Although crustaceans are rarer as fossils than trilobites are, a number of different types of crustaceans are common in the rocks of the Cretaceous period as well as those of the Caenozoic era. Most of the smaller crustaceans, such as shrimp, have an exoskeleton which is somewhat delicate and for this reason their fossil record is incomplete. However, crustaceans such as crabs and lobsters have a thicker exoskeleton which is reinforced with calcium carbonate and so their fossil record is much better. The fossil record of barnacles is scarce and little is known of their history prior to the Mesozoic era. Well preserved specimens are known from the rocks of the Cretaceous period and the Caenozoic era.

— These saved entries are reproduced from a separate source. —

MS-B86bl predicts that substitutional Rh on the Ir site (Rh_Ir) in Ir1 Pt1 (P4/nmm) (1/16 substitution) (remark: doubtful: the average over energy may be far from the value at the Fermi level itself, and can even change the other way) has a density of electronic states g(E) within roughly 0.4 eV on either side of the Fermi level of 1.138 states/eV per atom.

r²SCAN gives Ni substituting for Cu (site 2 of 3) in ScCu2InO4 (C2/m) (1 in 8) a cell spin magnetic moment of 1 μ_B and a largest local spin magnetic moment μ_spin of 0.964 μ_B.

formula, space group, functional, remark, result
Ge2HfTi3, "Fmm2, no. 42", PBEsol, -, "speed of sound (longitudinal, polycrystalline) 5.868 km/s; transverse elastic wave velocity in the polycrystal 3.529 km/s; θ_D from elastic constants 455.7 K"
Mn4RuTa, "F-43m, no. 216", PET-OMat-S (machine-learned potential), -, atomic volume 12.4 Å³/atom
AuInPd, "F-43m, no. 216", r2SCAN, doubtful: the cell and its end members may not have kept one structure, ΔH_mix relative to AuIn2 (Fm-3m) and AuPd2 (Fm-3m) -229.0 meV/atom
GeO4Si, "Cmmm, no. 65", PET-OMAD-S (machine-learned potential), without LO-TO splitting, maximum zone-center phonon frequency (no LO-TO splitting) 862 cm⁻¹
DFT (LDA) gives Tl2TeCl6 in Fm-3m (-1% uniaxial strain along [001]) an electron effective mass m* of 0.42 m₀. DFT-PBE predicts that Ag3AsSe3 in R3c (under biaxial strain of -2% in the (0001) plane) has an electron effective mass m* of 0.35 m₀. DFT-PBE gives TaBiPb2O6 in Amm2 an electron effective mass m* of 0.53 m₀. DFT (LDA) gives Mg2Ge2N3Cl3 in R3 an electron effective mass m* of 0.36 m₀. optB88-vdW predicts that Pb2Si3C5 in P3m1 has an electron effective mass m* of 0.37 m₀. RPBE predicts that MgBi2TiO6 in R3 (+1.6% biaxial strain in the (0001) plane, other dimensions held) has an electron effective mass m* of 1.01 m₀. DFT-PBEsol predicts that GaScB2N4 in P-42m (uniaxial strain ∥ [110]: -0.8%) has an electron effective mass m* of 1.15 m₀. DFT-PBE predicts that GaInCdO4 in Imma (under biaxial strain of -1.5% in the (100) plane) has an electron effective mass m* of 0.17 m₀. DFT (LDA) predicts that Pb5Cd3O8 in Imm2 has an electron effective mass m* of 0.45 m₀. vdW-DF-cx predicts that Sn5O6 in P21/c (uniaxial strain ∥ [001]: +2.4%) has an electron effective mass m* of 0.65 m₀. rSCAN predicts that In2Sc4YN7 in Cm has an electron effective mass m* of 0.40 m₀. DFT-r2SCAN gives beta-Li3PO4 an electron effective mass m* of 0.61 m₀. optB88-vdW gives Sc2GeSiO7 in Cm an electron effective mass m* of 2.21 m₀. DFT-r2SCAN predicts that Na5LiS6 in Amm2 (-0.75% biaxial strain in the (001) plane) has an electron effective mass m* of 0.37 m₀. LAK predicts that CoIn2Li3O6 in C2/m (remark: doubtful) has an electron effective mass m* of 2.00 m₀. vdW-DF-C09 predicts that SnTiSr2O6 in Fm-3m (with the lattice vectors of Ba2TiSnO6) has an electron effective mass m* of 0.45 m₀.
Calculations on an unsupported (100) film with a thickness of 0.95 nm, made of Mo (Im-3m) (6 atomic layers) with PBEsol on rescaled r²SCAN geometries (remark: this method missed its lab check on elements' work functions) yield an electron work function of 3.95 eV. With RPBE//r²SCAN+rVV10, we obtain for initially bare Cu(110), after adsorbing 2.8 Cl per nm² (0.72 nm² cell) (remark: r2SCAN+rVV10 missed its lab check on level shifts) an E_vac − E_F of 5.12 eV and a Φ(modified) − Φ(unmodified) of 0.83 eV.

a-InGaZnO4 obtained at a quenching rate of 270 K ps⁻¹, In atom (neighbours O at 2.05, 2.07, 2.17, 2.24 and 2.26 Å; nearest metal Ga at 3.11 Å; 2.27 Å from the defect) at an O vacancy (charge +2; the missing O was bonded to 3 In; nearest metals In at 2.3 Å, In at 2.5 Å, In at 2.7 Å, In at 3.2 Å and Ga at 3.5 Å); LAK ΔSCF on r2SCAN geometries (remark: not checked against measurements; a learned potential made the glass; without the cell's charged background, about 0.2 eV higher per unit of positive charge); core-level In 3d binding-energy shift (relative to its element's mean in the defect-free film) 0.04 eV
Computed values

Within r²SCAN, MgRhIrGa (F-43m) is found to have a plasma frequency ωp of 6.61 eV, a r.m.s. Fermi speed of 9.74 ×10⁵ m/s and a product of electrical resistivity ρ and carrier mean free path λ of 11.0 ×10⁻¹⁶ Ω m².
Within r²SCAN, ScMn₄Si₂ (P4₂/mnm) is found to have a DOS(EF) of 0.60 per eV per atom.
Within r²SCAN, Nd₂SiO₄Se (Pbcm) is found to have a mean atoms-in-molecules (AIM) basin volume for Nd of 16.9 Å³, a mean atoms-in-molecules (AIM) basin volume for Si of 2.8 Å³, a mean atoms-in-molecules (AIM) basin volume for O of 13.7 Å³ and a mean atoms-in-molecules (AIM) basin volume for Se of 32.2 Å³.
Sr₂NiF₆ (P4₂/mnm) was studied in r2SCAN+U, where its zz component of the Sr electric-field-gradient tensor in its principal axis system equals 5.23 ×10²¹ V/m², its asymmetry parameter η of the Sr EFG tensor equals 0.09, its magnitude of the Sr quadrupole coupling constant equals 38.6 MHz, its Sr NQR frequency ν_NQR (highest line) equals 6.43 MHz, its zz component of the Ni electric-field-gradient tensor in its principal axis system equals -0.84 ×10²¹ V/m² and its asymmetry parameter η of the Ni EFG tensor equals 0.27.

Calculated properties

## tetragonal CaWO$_4$
MS1 results
V/N: 13.4 Å^3/atom
expt.: volume 13.02 Å³/atom (298 K, diffraction)

## Sr$_2$GeO$_4$ in No. 139, (001)-plane biaxial strain: +1%
DFT (PBEsol) results
strain energy E$_s$: 1.599 meV per atom
mean in-plane normal stress in the tension-positive convention: 2.179 GPa

## CuRh$_2$Pt in No. 119
HSEsol results
theoretical energy band gap: 0.00 eV

## Cu3Au-type Pt$_3$Mg
r2SCAN meta-GGA results
V/N: 15.2 Å^3/atom
expt.: Pt3Mg (P4/mmm): volume 14.00 Å³/atom (diffraction)

## Li2AlGaS3Se in P1
r2SCAN+D3(BJ)-ATM results
ε(0): 7.0

## ordered Ga$_{0.5}$Al$_{0.5}$N in No. 129, under 2 GPa pressure
r2SCAN+D3(BJ) results
V/N: 8.8 Å^3/atom

## ordered Cs$_{0.25}$K$_{0.25}$Rb$_{0.5}$MgAs in No. 107
RS-DDH results
theoretical min. direct gap: 2.085 eV

## VS in No. 62, (001)-plane biaxial strain: +1%, cell clamped out of plane
DFT (PBEsol) results
remark: without LO-TO splitting
highest optical phonon frequency at Γ: 400 1/cm

## TaSnSi2CGe3 in Cm
PET-MAD-S 1.6 (machine-learned potential) results
bulk modulus: 78 GPa

## Sc$_2$Pd$_2$AgAu in No. 38
rev-vdW-DF2 results
DOS within ~0.2 eV of E$_F$: 0.606 states/eV per atom

## SrPtSn2Si in I4mm
optB86b-vdW results
V/N: 23.5 Å^3/atom

## GaPSe$_4$ in No. 112
rVV10 results
min. optical phonon freq. at Γ (imag. as negative): 41.69 1/cm

## VTi$_2$Se$_6$ in No. 148
r2SCAN+D3(BJ) results
remark: without LO-TO splitting
highest optical phonon frequency at Γ: 305 1/cm

## Sc3BiSeTe5 in Cm, +2% biaxial strain in the (100) plane
rVV10 results
min. optical phonon freq. at Γ (imag. as negative): 39.85 1/cm

## ordered Zn$_{0.5}$Hg$_{0.5}$S in No. 122
HSE06 hybrid DFT results
ΔE$_f$: -0.60 eV atom⁻¹

## CsHgBiBr3Cl3 in P1, on the lattice of RbHgBiBr3Cl3
r2SCAN meta-GGA results
remark: doubtful: two programs disagree under PBEsol
average nearest-neighbor distance ⟨d$_{NN}$⟩: 2.726 Å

First-principles data

| compound | symmetry | method | result |
|---|---|---|---|
| MgCu2TiTe4 | I-42m | WC | directional harmonic mean hole mass ⟨1/mh*⟩⁻¹ 0.649 mₑ; single-crystal elastic constant C11 66.63 GPa; single-crystal elastic constant C12 52.90 GPa; single-crystal elastic constant C13 48.52 GPa; single-crystal elastic constant C33 64.62 GPa |
| cubic Cl₆Cs₂HgPb | Fm-3m, no. 225 | GGA-PBEsol | directional harmonic mean hole mass ⟨1/mh*⟩⁻¹ 0.448 mₑ |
* CoAgIr (Imm2), (100) facet, slab thickness = 6.7 Å: PBE (remark: doubtful) spin polarization P close to the Fermi level -52.33 %
* PbBr2 (Pnma): rev-vdW-DF2 electron band mass 0.41 m_0
* marcasite-type ruthenium diarsenide, Si-on-As substitution, substituted fraction x = 1/16: PET-OMAD-S (machine-learned potential) substitution energy E_sub 0.2 eV
* GeSSe (P3m1), free-standing 2D crystal, 1L: r2SCAN+D3(BJ) energy of cleavage 0.3 J/m2
* Sr2ZnN2 (I4/mmm), Al-on-Zn substitution, substituted fraction x = 1/5: PBEsol net spin magnetisation per cell 0.926 Bohr magnetons, maximum spin magnetic moment on a single atom 0.059 Bohr magnetons
* Al4SbPAs2 (Pm), neutral Li interstitial, 32-atom cell, from the pure elements: LDA (remark: doubtful: it includes the strain energy of another functional's geometry) defect formation energy 0.0 eV
* La2FeO2S2 (C2/m): PET-OMat-S (machine-learned potential) (remark: without LO-TO splitting) maximum zone-center phonon frequency (no LO-TO splitting) 480 cm^-1
* Cu6Zn (R-3m), (11-20) facet, slab thickness = 3.8 Å: WC DOS within ~0.2 eV of EF 0.333 states/eV per atom
* Ag2AlGaTe4 (I-4): PBE E_f -0.3 eV/atom
* hexagonal Na3Sb (P63/mmc), (0001) surface, 4.7 Å film: LDA EA 2.4 eV [experimental value: Na3Sb (hexagonal, P63/mmc): electron affinity = 2.5 eV (n-type photocathode)]
* RuNiAl3 (I4mm), (110) surface, 4.4 Å film: PBE surface energy γ 1.6 J/m2
* IrPtSi2 (Pmn21), (100) surface, 3.5 Å film: PBEsol DOS within ~0.4 eV of EF 0.605 states/eV per atom
* silver subfluoride (Ag2F) (P-3m1), (10-10) facet, slab thickness = 12.7 Å: MACE-MPA-0 (machine-learned potential) surface energy γ 0.6 J/m2
* CdO (F-43m), (110) surface, 9.1 Å film: PBE EA 5.1 eV
* Mg6GaSb (Pmm2), neutral Mg antisite on the Sb site, supercell of 32 atoms: rSCAN DOS within ~0.4 eV of EF 0.418 states/eV per atom
* zincblende SnSi: PBEsol θD from the mean sound velocity 320.3 K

At the PBE+D3(BJ) level, rock-salt zinc sulfide [Fm-3m] shows a calculated band gap Eg of 0.00 eV. When ZnS (phase not stated) is measured, the band gap is 3.6 eV (bulk).
At the DFT-LDA level, tetragonal BaTiO3 [P4mm] shows a ΔEf of -3.48 eV/atom. In experiments on it, the formation enthalpy is -1659.8 kJ/mol, or -3.4405 eV/atom (298 K).
According to PET-OMAD-S (machine-learned potential), HfTiRuN3 [P3m1] has a G_Hill of 153.7 GPa, a polycrystalline Young's modulus (Hill) of 385.1 GPa, a single-crystal elastic constant C11 of 499.6 GPa, a single-crystal elastic constant C12 of 162.0 GPa, a single-crystal elastic constant C13 of 163.4 GPa and a single-crystal elastic constant C33 of 378.9 GPa.
At the PBE+U level, VFe2O5 [Cmcm] shows a net magnetic moment μ of 0.00 μ_B/atom.
At the PBE+D3(BJ) level, GePtS2Se2 [P3m1] shows a density of states within about 0.4 eV of the Fermi energy of 0.184 states/eV per atom.
At the r²SCAN level, YTaFe4 [P-6m2] (spins ferromagnetic) shows a density of states within about 0.4 eV of the Fermi energy of 0.598 states/eV per atom, a spin polarization P close to the Fermi level of -2.94 % and a maximum site-projected spin moment of 2.520 μ_B.
At the GGA-PBEsol level, CaMg2PBi [P3m1] (+1.2% biaxial strain in the (11-20) plane) shows a min. optical phonon freq. at Γ (imag. as negative) of 99.50 cm⁻¹.
According to GGA-PBEsol, InCu2YO4 [P-3m1] (remark: doubtful) has a hole effective mass (harmonic mean over directions) of 3.474 m_e.
According to GGA-PBEsol, TiSi3O8 [R3m] (-1.5% uniaxial strain along [1-100]) has a hole effective mass (harmonic mean over directions) of 1.443 m_e, a strain energy of 1.469 meV atom⁻¹ and a uniaxial stress σ (positive in tension) of -1.609 GPa.
At the r²SCAN level, bcc chromium shows a volume per atom of 11.2 Å³/atom. When it is measured, the volume is 11.99 Å³/atom (diffraction).
At the WC level, CuAu-ordered In0.5Ga0.5Sb (remark: doubtful) shows a single-crystal elastic constant C44 of 28.77 GPa, an isotropic Poisson ratio (VRH) of 0.311, a Vickers hardness (empirical model) of 3.019 GPa, a vL (polycrystal) of 3.629 km s⁻¹, a polycrystalline shear wave velocity of 1.901 km s⁻¹ and a θD^el of 199.2 K.
According to optB88-vdW, NaYZr2O6 [Fm-3m] (remark: doubtful: it includes the strain energy of another functional's geometry) has a relative total energy (Amm2 phase taken as zero) of 179.4 meV atom⁻¹.
At the GGA-PBEsol level, Ni3Pt2Fe3 [Pmmm] shows a density of states within about 0.2 eV of the Fermi energy of 0.713 states/eV per atom, a spin polarization P close to the Fermi level of -41.89 % and a maximum site-projected spin moment of 2.846 μ_B.
According to PBE+rVV10L, AlIr [R-3m] has a density of states within about 0.2 eV of the Fermi energy of 0.538 states/eV per atom and an average Fermi velocity of 6.765 10⁵ m/s.
At the HSE06@PBE level, AlLiNa2H6 [Fm-3m] (-2% uniaxial strain along [110]) shows a calculated min. direct gap of 3.866 eV.
At the PBE0 level, beta-tin nitride (+2% uniaxial strain along [0001]) shows a calculated min. direct gap of 2.049 eV. When unstrained Sn3N4 (γ, spinel, Fd-3m) is measured, the band gap is 1.55 eV.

DFT results

| compound | symmetry | case | functional | V/N [Å3/atom] | expt. |
|---|---|---|---|---|---|
| wurtzite cadmium selenide | P6₃mc | - | revPBE+D3(BJ) | 28.4 | volume 28.05 Å³/atom (diffraction) |
| matlockite PbFCl | - | - | LDA | 18.9 | volume 20.31 Å³/atom (diffraction) |
| ordered AlSe₀.₅S₀.₅ | P6̄m2 | - | PBE+D4 | 22.8 | - |
| ordered Ge₁.₅Si₁.₅N₄ | Pm | (001) biaxial strain, ε = -0.75% | PBEsol | 11.3 | - |
| fcc chromium | - | - | PBE | 11.9 | volume 12.46 Å³/atom (diffraction) |
| HfZrN2 | R-3m | - | PET-OMAD-S (machine-learned potential) | 11.6 | - |
| Hg6Si2O7 | C2/m | +1.6% uniaxial strain along [100] | PBE+D3(BJ) | 17.3 | unstrained Hg6Si2O7 (C2/m): volume 16.74 Å³/atom (diffraction) |
| rock-salt lanthanum monotelluride | - | - | AM05 | 32.7 | volume 33.32 Å³/atom (diffraction) |
| wurtzite indium arsenide | - | - | PET-OMAD-S (machine-learned potential) | 28.3 | InAs (F-43m): volume 27.79 Å³/atom (diffraction) |
| NiRu | P4/mmm | - | LDA | 11.6 | - |
| Hf2CN | R-3m | +1.5% uniaxial strain along [0001] | PBEsol | 11.9 | - |
| B1 tantalum carbide | - | - | r2SCAN | 11.1 | volume 11.04 Å³/atom (diffraction) |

The most well known crustaceans, the malacostraca (crabs, lobsters, crayfish, shrimp), although widespread today are only found sporadically as fossils. Most of the known fossil crabs are of forms which lived on the sea-floor or in a reef environment. In rocks such as the Gault clay from the Cretaceous period and the London clay from the Eocene period in England fossil crabs may be found. The 'Lobster Bed' of the Greensand formation from the Cretaceous period which occurs at Atherfield on the Isle of Wight in England contains many well preserved examples of the small glypheoid lobster Mecochirus magna. The lithographic limestones from the Jurassic period of Solnhofen in Germany have long been famed for the many exceptionally preserved crab, lobster and shrimp fossils they have yielded (such as Aeger, Eryon, and Pseudastacus).